To make up for the talent gap, the Pistons junked up the series, resorting to bully tactics on LeBron James and evoking the franchise’s “Jordan Rules” from Detroit's Bad Boys era, only without any of the success to show for it. After being the target of several dirty hits in the series, James left the court and headed to the Cavs locker room as soon as the final buzzer sounded Sunday, forgoing any exchange of pleasantries with a group of opponents that chose to compete through feigned intimidation rather than through sharpened execution.
Lue stayed on the court long enough, however, for Van Gundy to find him.
“Stan just said I did a phenomenal job this year coaching the team,” Lue told ESPN.com. “He said these playoffs were great with my ATOs (after-timeout plays) and baseline out-of-bounds plays.
"He said I’m doing a hell of a job and to keep it up. And he said when I played for him, he knew I’d be a great coach one day.”
If the Pistons’ play veered toward over-the-top physicality, Lue’s mark on the series came through his subtle adjustments to bring the best out of his players.
His ATOs might as well be rebranded "A-Ty-Os" after all the success his team had in executing them: from the layup James scored at the end of the first quarter in Game 1 -- checking back in the game with less than two seconds to go in the period just so he could convert the play Lue drew up; to the misdirection inbounds pass in Game 2 that used J.R. Smith as a decoy to free up Kevin Love for a point-blank look right at the rim; to the game-sealing 3 that Kyrie Irving hit in Game 3 based on an ATO play that Lue thought up while killing time before tipoff; to the baseline out-of-bounds play midway through the fourth quarter of Game 4 that sprung Smith for a 3 with just 2.2 seconds left on the shot clock.
“It means a lot from a premier coach like Stan who is well respected around the league, and to have a chance to get a compliment from a guy like that and then to beat him 4-0, it means a lot,” Lue told ESPN.com. “Because I know he’s very smart, he’s very intelligent, and I knew this was going to be a tough series. Which it was. It was a tough series for us. It was just a great grind-out game for us. It was a great grind-out series for us, and we needed that, to wake us up early.
“And I mean, to beat Stan and beat him 4-0, that means a lot to me.
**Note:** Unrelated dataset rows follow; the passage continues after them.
First-principles data

ZrMn6GaGe5 [P-6m2]
functional: SevenNet-0 (machine-learned potential)
remark: without LO-TO splitting
highest zone-center phonon frequency: 242 cm-1

HfS2O6 [P-3m1]
functional: r²SCAN+D3(BJ)
remark: doubtful: two programs disagree under rev-vdW-DF2
lattice constant c: 5.341 Å

SrMgPt4Sn2 [R-3m], +0.5% uniaxial strain along [0001]
functional: DFT-LDA
density of states within about 0.2 eV of the Fermi level: 0.357 states/eV per atom

MnTiSb2 [P-3m1], cell parameters taken from MnHfSb2
functional: r²SCAN
mean distance to the nearest neighbour: 2.858 Å
mean distance from the Ti site to its 8 nearest neighbours: 2.964 Å

RbNa2Tl3I6 [C2/m]
functional: r²SCAN
hole mass (harmonic mean over directions): 0.823 m_e

Fe6In2SnPb3 [Imm2], P = 3 GPa
functional: r²SCAN+rVV10
remark: not the ground state
net magnetic moment: 1.2 μB/atom

CaZn2O3 [Immm], P = 5 GPa
functional: HSE
calculated band gap: 3.1 eV

Sn3PbO8 [Pm], (001)-plane biaxial strain: +2%
functional: MACE-MPA-0 (machine-learned potential)
energy relative to the unstrained cell: 3.297 meV/atom
mean in-plane stress, positive in tension: 2.072 GPa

Because I know he’s a bad m-----f-----.”
Van Gundy wasn’t the only one impressed by Lue.
“We definitely recognize it and understand that it’s his first challenge, and he succeeded as well as any coach could, or if it was a player, as any player could in their first series,” James said. “He physically, mentally and spiritually prepared us every single night and gave us a game plan, along with the coaching staff. We as players could execute that as close to 100 percent, then we had a good chance to win every game, which we did, because of the preparation of those guys -- starting with Coach Lue, our captain -- put us in position to do.”
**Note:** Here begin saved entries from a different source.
First-principles data

GGA-PBEsol predicts that the (0001) surface plane of Co2Mn (P-3m1) (17.8-Å-thick slab) (remark: doubtful) has an average nearest-neighbor distance of 2.383 Å, a separation of the film's two opposite outermost atomic planes of 15.69 Å and a shortest interatomic distance d_min of 2.357 Å.
PBE+D3(BJ) gives a nanosheet of bismuthinite (Bi2S3) (Pnma) (1-layer slab) an average nearest-neighbor distance of 2.656 Å, a thickness d from the bottommost to the topmost atom of 6.343 Å, an a of 4.014 Å and a cell length b of 8.962 Å.
GGA-PBEsol predicts that the (11-20) surface plane of CuPt-ordered Ga0.5Al0.5As (6.0-Å-thick slab) has an average nearest-neighbor distance of 2.442 Å, a separation of the film's two opposite outermost atomic planes of 4.478 Å and a shortest interatomic distance d_min of 2.425 Å.
GGA-PBEsol predicts that the (001) surface plane of rock-salt BaSe (Fm-3m) (6.6-Å-thick slab) has an average nearest-neighbor distance of 3.172 Å, a separation of the film's two opposite outermost atomic planes of 3.193 Å and a shortest interatomic distance d_min of 3.172 Å.
r2SCAN+D3(BJ) predicts that a nanosheet of rhombohedral Sb2Se3 (1-layer slab) has an average nearest-neighbor distance of 2.826 Å, a thickness d from the bottommost to the topmost atom of 6.864 Å and an a of 4.010 Å.
GGA-PBEsol gives a film with its surfaces parallel to the (0001) planes of Y (~11 Å thick, outermost Y replaced by Zr) an average nearest-neighbor distance of 3.184 Å, a thickness d from the bottommost to the topmost atom of 7.891 Å and a first-neighbor distance from a substitutional site to the film's host atoms of 3.184 Å.
GGA-PBEsol predicts that the (111) surface plane of AuCu3-type In3Sc (10.3-Å-thick slab) has an average nearest-neighbor distance of 3.069 Å, a separation of the film's two opposite outermost atomic planes of 8.122 Å and a shortest interatomic distance d_min of 3.017 Å.
GGA-PBE gives the (11-20) surface plane of Cd2Te3Zn (P3m1) (4.6-Å-thick slab) an average nearest-neighbor distance of 2.700 Å, a separation of the film's two opposite outermost atomic planes of 2.960 Å and a shortest interatomic distance d_min of 2.601 Å.
GGA-PBE gives the (001) surface of HfZr3O8 (Immm) (3.5 Å film) an average nearest-neighbor distance of 2.060 Å, a separation of the film's two opposite outermost atomic planes of 2.568 Å and a shortest interatomic distance d_min of 2.048 Å.
GGA-PBE predicts that the (11-20) surface of GaAlN2 (P3m1) (9.5 Å film) has an average nearest-neighbor distance of 1.875 Å, a separation of the film's two opposite outermost atomic planes of 8.056 Å and a shortest interatomic distance d_min of 1.802 Å.
DFT-LDA predicts that the (100) surface plane of NiRu (C2/m) (4.2-Å-thick slab) has an average nearest-neighbor distance of 2.476 Å, a separation of the film's two opposite outermost atomic planes of 2.046 Å and a shortest interatomic distance d_min of 2.450 Å.
GGA-PBEsol predicts that the (11-20) surface plane of CHfNZr (R3m) (8.1-Å-thick slab) has an average nearest-neighbor distance of 2.183 Å, a separation of the film's two opposite outermost atomic planes of 6.458 Å and a shortest interatomic distance d_min of 2.114 Å.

With only 41 games on his coaching résumé before this postseason since he was promoted when David Blatt was let go, there was a wild-card factor to how Lue would fare. So far, so good.
“For him, his first playoffs, he’s been great,” Cavs center Tristan Thompson told ESPN.com. “We actually talked about it. We were like, ‘Man, you can just see it on the court.’ His poise. It’s his first time, and a lot of guys might be nervous or shaking or come to timeouts and not know what to say. But T-Lue, he was fearless. Like he knew exactly what to do like he’s been in this situation before. It’s almost like him as a player helped him in terms of coaching in these big moments; it’s like nothing to him. You don’t see that too often.
“We were just sitting on the bench looking at him like, ‘Damn.’ Like, ‘Wow.’ For a guy’s first time, it’s like nothing to him.”
Nothing but a first step toward a championship season the Cavs were assembled to complete.